YOUR TASK:
Every line of the data, first to last, must be written out unchanged.

RECORDED INFORMATION:
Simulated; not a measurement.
{"formula": "Ag7BiF12", "space_group": "R-3", "property": "plasma frequency and Fermi velocity", "method": {"name": "r²SCAN", "program": "The DFT code and BoltzTraP2 26.3.1", "known_error": "In our tests on 28 metals, its plasma frequencies missed the measured ones by 13% in the median and were mostly too high, most of all in the magnets Fe and FeSn, at 1.7 and 2.6 times the measured."}, "notes": ["BoltzTraP2 interpolated the bands from 354 irreducible k-points. The sums over the Fermi surface are at 300 K, without spin–orbit coupling. The plasma frequency is Drude's, unscreened. All electrons are taken to have one mean free path λ, which isn't calculated. Correlations that make electrons heavier are left out.", "These are the figures of the magnetic order that is given, and can change much with that order.", "The remaining notes are on the crystal's structure and ground state.", "Without a U, r²SCAN can turn an insulating oxide or halide with moments into a metal.", "r²SCAN can give a metal moments that are too large, or that the real one lacks, and can choose the wrong order."], "values": {"plasma_frequency_eV": 0.64, "rms_fermi_velocity_1e5_m_per_s": 0.65, "resistivity_times_mean_free_path_1e-16_ohm_m2": 85.7, "lowest_plasma_frequency_eV": 0.41, "highest_plasma_frequency_eV": 0.72, "resistivity_times_mean_free_path_along_best_axis_1e-16_ohm_m2": 68.0, "resistivity_times_mean_free_path_along_worst_axis_1e-16_ohm_m2": 180, "spin_polarisation_of_current_percent": -100}, "structure": {"cell": {"a": 12.812, "c": 6.525}, "sites": [["Ag", "3a", 0, 0, 0], ["Ag", "18f", 0.0116, 0.4343, 0.7899], ["Bi", "3b", 0, 0, 0.5], ["F", "18f", 0.025, 0.8777, 0.7206], ["F", "18f", 0.0428, 0.6155, 0.8275]], "relaxed_in": "r²SCAN", "starting_structure": "a calculated one from the Alexandria database"}, "ground_state": {"method": "r²SCAN", "program": "dft", "energy_above_hull_meV_per_atom": 99, "magnetic_order": "ferromagnetic"}, "notes_on_the_results": {"notes": ["The plasma frequency is 0.72 eV in the ab plane and 0.41 along c, with a root mean square of 0.64.", "The resistivity times λ is 68.0 × 10⁻¹⁶ Ω m² in the ab plane and 180 along c, with a harmonic mean of 85.7.", "The mean plasma frequency is 0.01 eV for the majority spin and 0.64 eV for the minority spin, which add in squares. In these sums the two spins have 0.00 and 0.56 states per eV and atom. With one relaxation time, the current's spin polarisation is 100%, in favour of the minority spin.", "The remaining notes are on the crystal's structure and ground state.", "The ground state's Fermi level lies about 0.3 eV below a gap of about 1.9 eV, with 2 holes between them for every 20 atoms."]}, "run_times": {"this_property": ["r²SCAN single point with band energies, 6 runs (20 atoms, 320 k-points, spin-polarised): from 31 s (bands at 50 k-points) to 87 s (bands at 320 k-points) on 16 vCPUs (AMD EPYC), summing to 5.4 min.", "BoltzTraP2, band interpolation and Boltzmann transport, 3 runs (20 atoms, 9 bands): from 4 s (50 irreducible k-points) to 4 s (354 irreducible k-points) on 4 vCPUs (AMD EPYC), summing to 12 s.", "Together these used 87 vCPU-minutes."]}}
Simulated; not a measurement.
{"formula": "ZrRhPtGa", "space_group": "I-4m2", "property": "plasma frequency and Fermi velocity", "method": {"name": "r²SCAN", "program": "The DFT code and BoltzTraP2 26.3.1", "known_error": "In our tests on 28 metals, its plasma frequencies missed the measured ones by 13% in the median and were mostly too high, most of all in the magnets Fe and FeSn, at 1.7 and 2.6 times the measured."}, "notes": ["BoltzTraP2 interpolated the bands from 5169 irreducible k-points. The sums over the Fermi surface are at 300 K, without spin–orbit coupling. The plasma frequency is Drude's, unscreened. All electrons are taken to have one mean free path λ, which isn't calculated. Correlations that make electrons heavier are left out."], "values": {"plasma_frequency_eV": 2.45, "rms_fermi_velocity_1e5_m_per_s": 5.42, "resistivity_times_mean_free_path_1e-16_ohm_m2": 47.1, "lowest_plasma_frequency_eV": 1.87, "highest_plasma_frequency_eV": 3.31, "resistivity_times_mean_free_path_along_best_axis_1e-16_ohm_m2": 28.4, "resistivity_times_mean_free_path_along_worst_axis_1e-16_ohm_m2": 70.0}, "structure": {"cell": {"a": 4.094, "c": 7.607}, "sites": [["Zr", "2a", 0, 0, 0], ["Rh", "2c", 0, 0.5, 0.25], ["Pt", "2d", 0, 0.5, 0.75], ["Ga", "2b", 0, 0, 0.5]], "relaxed_in": "r²SCAN", "starting_structure": "a calculated one from the Alexandria database"}, "ground_state": {"method": "r²SCAN", "program": "dft", "energy_above_hull_meV_per_atom": 61, "magnetic_order": "none"}, "notes_on_the_results": {"notes": ["The plasma frequency is 1.87 eV in the ab plane and 3.31 along c, with a root mean square of 2.45. On their own k-mesh, these sums have 0.12 states per eV and atom at the Fermi level.", "The resistivity times λ is 70.0 × 10⁻¹⁶ Ω m² in the ab plane and 28.4 along c, with a harmonic mean of 47.1."]}, "run_times": {"this_property": ["r²SCAN single point with band energies, 7 runs (4 atoms, 800 k-points): from 13 s (bands at 114 k-points) to 24 s (bands at 725 k-points) on 4 vCPUs (AMD EPYC), summing to 2.1 min.", "r²SCAN single point with band energies, 4 runs (4 atoms, 800 k-points): from 14 s (bands at 1,723 k-points) to 18 s (bands at 1,881 k-points) on 16 vCPUs (AMD EPYC), summing to 63 s.", "BoltzTraP2, band interpolation and Boltzmann transport, 4 runs (4 atoms, 5 bands): from 8 s (114 irreducible k-points) to 34 s (1,881 irreducible k-points) on 4 vCPUs (Intel Xeon), summing to 62 s.", "BoltzTraP2, band interpolation and Boltzmann transport (4 atoms, 5 bands, 5,169 irreducible k-points): 3.3 min on 32 vCPUs (AMD EPYC).", "Together these used 2.2 vCPU-hours."]}}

SOLUTION:
Simulated; not a measurement.
{"formula": "Ag7BiF12", "space_group": "R-3", "property": "plasma frequency and Fermi velocity", "method": {"name": "r²SCAN", "program": "The DFT code and BoltzTraP2 26.3.1", "known_error": "In our tests on 28 metals, its plasma frequencies missed the measured ones by 13% in the median and were mostly too high, most of all in the magnets Fe and FeSn, at 1.7 and 2.6 times the measured."}, "notes": ["BoltzTraP2 interpolated the bands from 354 irreducible k-points. The sums over the Fermi surface are at 300 K, without spin–orbit coupling. The plasma frequency is Drude's, unscreened. All electrons are taken to have one mean free path λ, which isn't calculated. Correlations that make electrons heavier are left out.", "These are the figures of the magnetic order that is given, and can change much with that order.", "The remaining notes are on the crystal's structure and ground state.", "Without a U, r²SCAN can turn an insulating oxide or halide with moments into a metal.", "r²SCAN can give a metal moments that are too large, or that the real one lacks, and can choose the wrong order."], "values": {"plasma_frequency_eV": 0.64, "rms_fermi_velocity_1e5_m_per_s": 0.65, "resistivity_times_mean_free_path_1e-16_ohm_m2": 85.7, "lowest_plasma_frequency_eV": 0.41, "highest_plasma_frequency_eV": 0.72, "resistivity_times_mean_free_path_along_best_axis_1e-16_ohm_m2": 68.0, "resistivity_times_mean_free_path_along_worst_axis_1e-16_ohm_m2": 180, "spin_polarisation_of_current_percent": -100}, "structure": {"cell": {"a": 12.812, "c": 6.525}, "sites": [["Ag", "3a", 0, 0, 0], ["Ag", "18f", 0.0116, 0.4343, 0.7899], ["Bi", "3b", 0, 0, 0.5], ["F", "18f", 0.025, 0.8777, 0.7206], ["F", "18f", 0.0428, 0.6155, 0.8275]], "relaxed_in": "r²SCAN", "starting_structure": "a calculated one from the Alexandria database"}, "ground_state": {"method": "r²SCAN", "program": "dft", "energy_above_hull_meV_per_atom": 99, "magnetic_order": "ferromagnetic"}, "notes_on_the_results": {"notes": ["The plasma frequency is 0.72 eV in the ab plane and 0.41 along c, with a root mean square of 0.64.", "The resistivity times λ is 68.0 × 10⁻¹⁶ Ω m² in the ab plane and 180 along c, with a harmonic mean of 85.7.", "The mean plasma frequency is 0.01 eV for the majority spin and 0.64 eV for the minority spin, which add in squares. In these sums the two spins have 0.00 and 0.56 states per eV and atom. With one relaxation time, the current's spin polarisation is 100%, in favour of the minority spin.", "The remaining notes are on the crystal's structure and ground state.", "The ground state's Fermi level lies about 0.3 eV below a gap of about 1.9 eV, with 2 holes between them for every 20 atoms."]}, "run_times": {"this_property": ["r²SCAN single point with band energies, 6 runs (20 atoms, 320 k-points, spin-polarised): from 31 s (bands at 50 k-points) to 87 s (bands at 320 k-points) on 16 vCPUs (AMD EPYC), summing to 5.4 min.", "BoltzTraP2, band interpolation and Boltzmann transport, 3 runs (20 atoms, 9 bands): from 4 s (50 irreducible k-points) to 4 s (354 irreducible k-points) on 4 vCPUs (AMD EPYC), summing to 12 s.", "Together these used 87 vCPU-minutes."]}}
Simulated; not a measurement.
{"formula": "ZrRhPtGa", "space_group": "I-4m2", "property": "plasma frequency and Fermi velocity", "method": {"name": "r²SCAN", "program": "The DFT code and BoltzTraP2 26.3.1", "known_error": "In our tests on 28 metals, its plasma frequencies missed the measured ones by 13% in the median and were mostly too high, most of all in the magnets Fe and FeSn, at 1.7 and 2.6 times the measured."}, "notes": ["BoltzTraP2 interpolated the bands from 5169 irreducible k-points. The sums over the Fermi surface are at 300 K, without spin–orbit coupling. The plasma frequency is Drude's, unscreened. All electrons are taken to have one mean free path λ, which isn't calculated. Correlations that make electrons heavier are left out."], "values": {"plasma_frequency_eV": 2.45, "rms_fermi_velocity_1e5_m_per_s": 5.42, "resistivity_times_mean_free_path_1e-16_ohm_m2": 47.1, "lowest_plasma_frequency_eV": 1.87, "highest_plasma_frequency_eV": 3.31, "resistivity_times_mean_free_path_along_best_axis_1e-16_ohm_m2": 28.4, "resistivity_times_mean_free_path_along_worst_axis_1e-16_ohm_m2": 70.0}, "structure": {"cell": {"a": 4.094, "c": 7.607}, "sites": [["Zr", "2a", 0, 0, 0], ["Rh", "2c", 0, 0.5, 0.25], ["Pt", "2d", 0, 0.5, 0.75], ["Ga", "2b", 0, 0, 0.5]], "relaxed_in": "r²SCAN", "starting_structure": "a calculated one from the Alexandria database"}, "ground_state": {"method": "r²SCAN", "program": "dft", "energy_above_hull_meV_per_atom": 61, "magnetic_order": "none"}, "notes_on_the_results": {"notes": ["The plasma frequency is 1.87 eV in the ab plane and 3.31 along c, with a root mean square of 2.45. On their own k-mesh, these sums have 0.12 states per eV and atom at the Fermi level.", "The resistivity times λ is 70.0 × 10⁻¹⁶ Ω m² in the ab plane and 28.4 along c, with a harmonic mean of 47.1."]}, "run_times": {"this_property": ["r²SCAN single point with band energies, 7 runs (4 atoms, 800 k-points): from 13 s (bands at 114 k-points) to 24 s (bands at 725 k-points) on 4 vCPUs (AMD EPYC), summing to 2.1 min.", "r²SCAN single point with band energies, 4 runs (4 atoms, 800 k-points): from 14 s (bands at 1,723 k-points) to 18 s (bands at 1,881 k-points) on 16 vCPUs (AMD EPYC), summing to 63 s.", "BoltzTraP2, band interpolation and Boltzmann transport, 4 runs (4 atoms, 5 bands): from 8 s (114 irreducible k-points) to 34 s (1,881 irreducible k-points) on 4 vCPUs (Intel Xeon), summing to 62 s.", "BoltzTraP2, band interpolation and Boltzmann transport (4 atoms, 5 bands, 5,169 irreducible k-points): 3.3 min on 32 vCPUs (AMD EPYC).", "Together these used 2.2 vCPU-hours."]}}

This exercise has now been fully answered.